Unmanned
Aerial Vehicles (UAVs) continue as the most dynamic growth
sector of the world aerospace industry this decade, according to a
new study released by Teal Group, a
market analysis firm based in Fairfax, Va. New
unmanned combat aerial vehicle programs, commercial, and consumer
spending all promise to drive more than a tripling of the market over
the next decade.
Teal
Group's 2015 market study estimates that UAV production will soar
from current worldwide production of $4 billion annually to
$14 billion, totaling $93 billion in the next ten
years. Military UAV research spending would add another $30
billion over the decade.
This
year's study includes consumer UAVs for the first time because of
their rapid growth and the blurring of the commercial and consumer
markets. "Consumer UAVs are showing that they can do many of the
easier commercial missions such as simple real estate photography,"
said Philip Finnegan, Teal Group's director of corporate analysis and
an author of the study.
"Our
2015 UAV study calculates the market at 72 percent military, 23
percent consumer, 5 percent civil cumulative for the decade,”
Finnegan said. Of the three
areas, civil UAVs grow most rapidly over the forecast period as
airspace around the world is opened, but it grows from a very low
base.
"The
Teal Group study predicts that the U.S. will account for 64 percent
of total military worldwide Research,
Development, Test, and Evaluation spending
on UAV technology over the next decade, and about 38 percent of the
military procurement," said Teal Group senior analyst Steve
Zaloga, another author of the study.
The
2015 study provides 10-year funding and production forecasts for a
wide range of UAV payloads, including Electro-Optic/Infrared Sensors
(EO/IR), Synthetic Aperture Radars, Signals Intelligance, Electronic
Warfare and
C4I (Command, Control, Communications, Computers, & Intelligence)

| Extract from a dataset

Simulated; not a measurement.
{"formula": "Pb2V3O9", "space_group": "P1", "property": "magnetic ordering temperature, exchange couplings and magnons", "method": {"name": "r²SCAN+U (U = 1 eV on V) fit to collinear orders' energies, with a classical Monte Carlo", "program": "The DFT code and UppASD 6.0.2", "known_error": "On oxides and fluorides with a U it was mostly too low, and came within a quarter of the measured ordering temperature for 7 of 9 in our first test but only 1 of 11 in a second, where it gave 0.1 to 2 times the measured one, and it was far too high for a ferromagnetic iodide."}, "notes": ["The couplings are from the energies of collinear orders, with the relaxed crystal held. 19 runs were made, in cells of up to 56 atoms. The k-meshes have 12 to 36 points.", "The magnons are from linear spin-wave theory without anisotropy.", "The Curie–Weiss temperature is much rougher than an ordering temperature, and can have the wrong sign where couplings compete.", "A coupling's neighbours are the number of such pairs that an atom of its first site has, on average.", "With the same couplings, quantum spins S would have mean-field and Curie–Weiss temperatures (S + 1)/S times as large as these classical ones.", "With a U the couplings and magnons may still be too strong. Classical spins order too low, which can hide that in the temperature.", "An element's sites are numbered as they come in the structure.", "The values leave out spin–orbit coupling.", "The remaining notes are on the crystal's structure and ground state.", "r²SCAN+U can choose the wrong magnetic order, or give one to a crystal that really has none.", "A U can give moments to a compound with one d electron that really has none, as it does the metal SrVO₃, and VO₂, whose ions really pair."], "caution": "Some of these results are doubtful; see the notes after them.", "values": {"neel_temperature_K": 3.7, "mean_field_temperature_K": 6.8, "curie_weiss_temperature_K": -0.28, "model_keeps_the_order": true, "magnon_bandwidth_meV": 5.2, "fastest_magnon_speed_km_per_s": 1.8, "slowest_magnon_speed_km_per_s": 0.37, "mean_spins_with_what_they_induce_μB": {"V2": 1.0, "V3": 1.0}, "chief_couplings": [{"pair": "V2–V3", "distance_Å": 3.71, "neighbours": 1, "spins": "parallel", "J_meV": 0.44}, {"pair": "V2–V3", "distance_Å": 3.73, "neighbours": 1, "spins": "parallel", "J_meV": 0.38}, {"pair": "V2–V3", "distance_Å": 6.31, "neighbours": 1, "spins": "opposed", "J_meV": -0.51}, {"pair": "V2–V3", "distance_Å": 6.33, "neighbours": 1, "spins": "opposed", "J_meV": -0.42}, {"pair": "V2–V3", "distance_Å": 8.66, "neighbours": 1, "spins": "parallel", "J_meV": 0.02}, {"pair": "V2–V2", "distance_Å": 7.0, "neighbours": 2, "spins": "opposed", "J_meV": 0.01}]}, "structure": {"cell": {"a": 6.998, "b": 7.432, "c": 8.976, "alpha": 101.89, "beta": 103.27, "gamma": 116.12}, "sites": [["Pb", "1a", 0, 0, 0], ["Pb", "1a", 0.2332, 0.7165, 0.3355], ["Pb", "1a", 0.5862, 0.56, 0.1478], ["Pb", "1a", 0.817, 0.2656, 0.4792], ["V", "1a", 0.2634, 0.2267, 0.4022], ["V", "1a", 0.4053, 0.6627, 0.7296], ["V", "1a", 0.4149, 0.1733, 0.7514], ["V", "1a", 0.5569, 0.043, 0.0783], ["V", "1a", 0.8208, 0.7858, 0.5618], ["V", "1a", 1.0028, 0.4829, 0.9197], ["O", "1a", 0.0766, 0.023, 0.6564], ["O", "1a", 0.1165, 0.541, 0.7713], ["O", "1a", 0.195, 0.4681, 0.068], ["O", "1a", 0.23, 0.4302, 0.5124], ["O", "1a", 0.3892, 0.3135, 0.2745], ["O", "1a", 0.3812, 0.8487, 0.6691], ["O", "1a", 0.3873, 0.1078, 0.9503], ["O", "1a", 0.4276, 0.1573, 0.5309], ["O", "1a", 0.4512, 0.4145, 0.8135], ["O", "1a", 0.4373, 0.9556, 0.209], ["O", "1a", 0.5871, 0.8381, 0.9655], ["O", "1a", 0.6266, 0.7984, 0.4132], ["O", "1a", 0.7035, 0.7221, 0.707], ["O", "1a", 0.7428, 0.2498, 0.8276], ["O", "1a", 0.812, 0.2618, 0.1935], ["O", "1a", 0.867, 0.5977, 0.4632], ["O", "1a", 0.9625, 0.6748, 0.0192], ["O", "1a", 1.0086, 1.0069, 0.2853]], "relaxed_in": "r²SCAN+U (U = 1 eV on V)", "starting_structure": "a measured one from the Crystallography Open Database"}, "ground_state": {"method": "r²SCAN+U", "program": "dft", "energy_above_hull_meV_per_atom": 2, "magnetic_order": "antiferromagnetic"}, "notes_on_the_results": {"notes": ["They are fitted to E = −Σ J e·e over pairs of unit vectors, so a positive J favours parallel spins. There are 8 couplings, out to 8.7 Å, which take in those of longer bonds. Of the couplings, 2 are too small to tell from none, and taken as none. The fit has no separate term for one bond within that reach, at 7.43 Å, so its coupling is either missing or taken in by others. The fit misses the energies by 0.01 meV per spin, where those energies span 1.8 meV per spin.", "All of one atom's couplings add up to: V2 +1.75, V3 +1.77 meV. In such a sum each counts as positive where it favours this order. In the model, parallel spins lie 0.92 meV per spin above this order, with the structure held.", "In the model this order is stable against every small turn, so no spiral, canting or other order lies lower."]}, "run_times": {"this_property": ["r²SCAN+U single point, 19 runs (spin-polarised): from 29 s (28 atoms, 36 k-points) to 82 s (56 atoms, 18 k-points) on 16 vCPUs (AMD EPYC), summing to 18 min.", "UppASD, classical Heisenberg Monte Carlo temperature scan with the model's ground state and spin waves (4 spins and 12 couplings per cell, supercells of some thousands of spins): 20 s on 16 vCPUs (AMD EPYC).", "Together these used 4.9 vCPU-hours."]}}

{"zero-point": -0.02, "spin–orbit": 0.32}, "dissociation_energy_of_AuBr2⁻_into_these_in_ωB97M-V_eV": 3.13}, {"ion pair": "e⁻ + AuBr2 → AuBr⁺ + Br⁻ + e⁻", "eV": {"ωB97M-V": 8.37, "PBE0-D3(BJ)": 8.82, "r²SCAN-D4": 9.13, "B2GP-PLYP-D3(BJ)": 8.77, "CCSD(T)": 8.6}, "agreement": "They agree on its sign, and span 0.76 eV (9% of ωB97M-V's).", "of_which_eV": {"zero-point": -0.03, "spin–orbit": 0.1}}]}], "notes": ["In ωB97M-V the lowest dissociative ionisation here is e⁻ + AuBr2 → AuBr⁺ + Br + 2 e⁻, at 11.60 eV. It's the lowest in the other methods too.", "In ωB97M-V the lowest dissociative attachment here is e⁻ + AuBr2 → AuBr + Br⁻, at -1.30 eV. It's the lowest in the other methods too."]}, "structures": [{"species": "AuBr2", "spin": "doublet", "⟨S²⟩_in_ωB97M-V": 0.76, "starts_relaxed": {"by the learned potential": 8, "by DFT": 5}, "in_ωB97X-D3(BJ)": {"parts": [{"part": "Au", "count": 1, "Hirshfeld_charge_e": 0.27, "Hirshfeld_spin": 0.33}, {"part": "Br", "count": 2, "distances_Å": {"Au–Br": 2.325}, "Hirshfeld_charge_e": -0.13, "Hirshfeld_spin": 0.34}], "angles_degrees": {"Br–Au–Br": [180]}, "zero_point_energy_eV": 0.04, "harmonic_wavenumbers_cm⁻¹": "35 60 244 308", "atoms_Å": "Au 0.000 0.000 0.000; Br -1.951 0.489 1.166; Br 1.952 -0.490 -1.163"}}, {"species": "AuBr2⁺", "spin": "singlet", "spins_relaxed": ["singlet", "triplet", "quintet"], "electronic_energies_of_other_low_spins_over_this_one_eV": {"triplet": {"ωB97M-V": 0.29, "PBE0-D3(BJ)": 0.03, "r²SCAN-D4": -0.63, "B2GP-PLYP-D3(BJ)": 0.14}}, "starts_relaxed": {"by the learned potential": 48, "by DFT": 13}, "in_ωB97X-D3(BJ)": {"parts": [{"part": "Au", "count": 1, "Hirshfeld_charge_e": 0.58}, {"part": "Br", "count": 1, "distances_Å": {"Au–Br": 2.436}, "Hirshfeld_charge_e": 0.25}, {"part": "Br", "count": 1, "distances_Å": {"Au–Br": 3.652}, "Hirshfeld_charge_e": 0.18}], "angles_degrees": {"Br–Au–Br": [38]}, "zero_point_energy_eV": 0.037, "harmonic_wavenumbers_cm⁻¹": "61 200 334", "atoms_Å": "Au 0.000 0.000 0.000; Br 2.208 0.116 -1.021; Br 2.367 -1.944 -1.989"}}, {"species": "AuBr2⁻", "spin": "singlet", "starts_relaxed": {"by the learned potential": 20, "by DFT": 6}, "in_ωB97X-D3(BJ)": {"parts": [{"part": "Au", "count": 1, "Hirshfeld_charge_e": -0.02}, {"part": "Br", "count": 2, "distances_Å": {"Au–Br": 2.414}, "Hirshfeld_charge_e": -0.49}], "angles_degrees": {"Br–Au–Br": [180]}, "zero_point_energy_eV": 0.037, "harmonic_wavenumbers_cm⁻¹": "70 70 205 253", "atoms_Å": "Au 0.000 0.000 0.000; Br -2.032 0.494 1.207; Br 2.032 -0.494 -1.208"}}], "notes_on_the_results": {"doubts": ["The spin–orbit shift, which is only rough for a transition metal's ions, is 0.32 eV for e⁻ + AuBr2 → AuBr + Br⁻ (and over 0.3 eV for the adiabatic ionisation energy).", "The methods disagree on the spin of AuBr2⁺: the triplet is lower in r²SCAN-D4, by up to 0.63 eV. The relaxed AuBr2⁺ is taken as the singlet in every method.", "With the spin–orbit shift, which the relaxation lacks, the relaxed AuBr2⁺ is 0.06 eV higher than at the neutral's structure, so it may not be the lowest form."]}, "run_times": ["search over shapes, conformers and spins, with the learned potential OrbMol-v2 (3 atoms): 10 s on 4 vCPUs (AMD EPYC).", "ωB97X-D3(BJ) relaxations of a neutral species, with its vibrations, and its single points in four functionals and with spin–orbit coupling, and its ions at that structure, its Hartree–Fock orbitals and its dipole in small fields, in PySCF, 3 runs (1 to 3 atoms): 18 to 818 s each on 4 vCPUs (AMD EPYC, Intel Xeon).", "CCSD(T) in a quadruple-zeta basis, in PySCF, 6 runs (3 atoms): 108 to 432 s each on 16 vCPUs (AMD EPYC).", "search over the ions' shapes, conformers and spins, with the learned potential OrbMol-v2 (3 atoms): 18 s on 4 vCPUs (AMD EPYC).", "ωB97X-D3(BJ) relaxations of a cation, with its vibrations, and its single points in four functionals and with spin–orbit coupling, in PySCF, 3 runs (1 to 3 atoms): 17 to 775 s each on 4 vCPUs (AMD EPYC).", "ωB97X-D3(BJ) relaxations of an anion, with its vibrations, and its single points in four functionals and with spin–orbit coupling, in PySCF, 3 runs (1 to 3 atoms): 22 to 497 s each on 4 vCPUs (AMD EPYC).", "CCSD(T) in a quadruple-zeta basis, in PySCF, 3 runs (2 atoms): 103 to 222 s each on 8 vCPUs (AMD EPYC, Intel Xeon).", "CCSD(T) in a quadruple-zeta basis, in PySCF, 3 runs (1 atoms): 13 to 16 s each on 4 vCPUs (AMD EPYC)."]}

systems. These payloads are forecast to double in value from $3.1
billion in fiscal year 2015 to $6.4 billion in fiscal year 2024.
EO/IR is still the default sensor for the vast majority of UAVs, but
recent years have seen up-and-down funding and considerable
uncertainty, as legacy endurance UAV production has ended.
New
sensor markets will see great increases as radio frequency (RF)
systems supplant EO/IR capabilities, and next-generation UAVs at all
scales require much more sophisticated - and expensive - sensors.
"Rapidly increasing capabilities for RF sensors will be funded,
as potential conflicts shift from clear-skies Central Asia to the
more restrictive geographies of Eastern Europe and the Pacific,"
according to David Rockwell, author of the electronics portion of the
new study.
"UAVs
will continue to provide the world's fastest-growing aerospace
payload market, but not through continued growth of 'the usual
suspects' from the past decade. Instead, new sensor programs for
current and future air vehicles will result in more unexpected growth
spurts and losses. We now forecast a number of speculative new
programs in the out-years, including estimates of classified
programs. Wise companies will plan today for growth tomorrow,"
according to Rockwell.
"UAVs
are no longer of interest only to aerospace companies, but
increasingly technology companies like Google, Facebook and Amazon
see a need to be in the market," said Finnegan.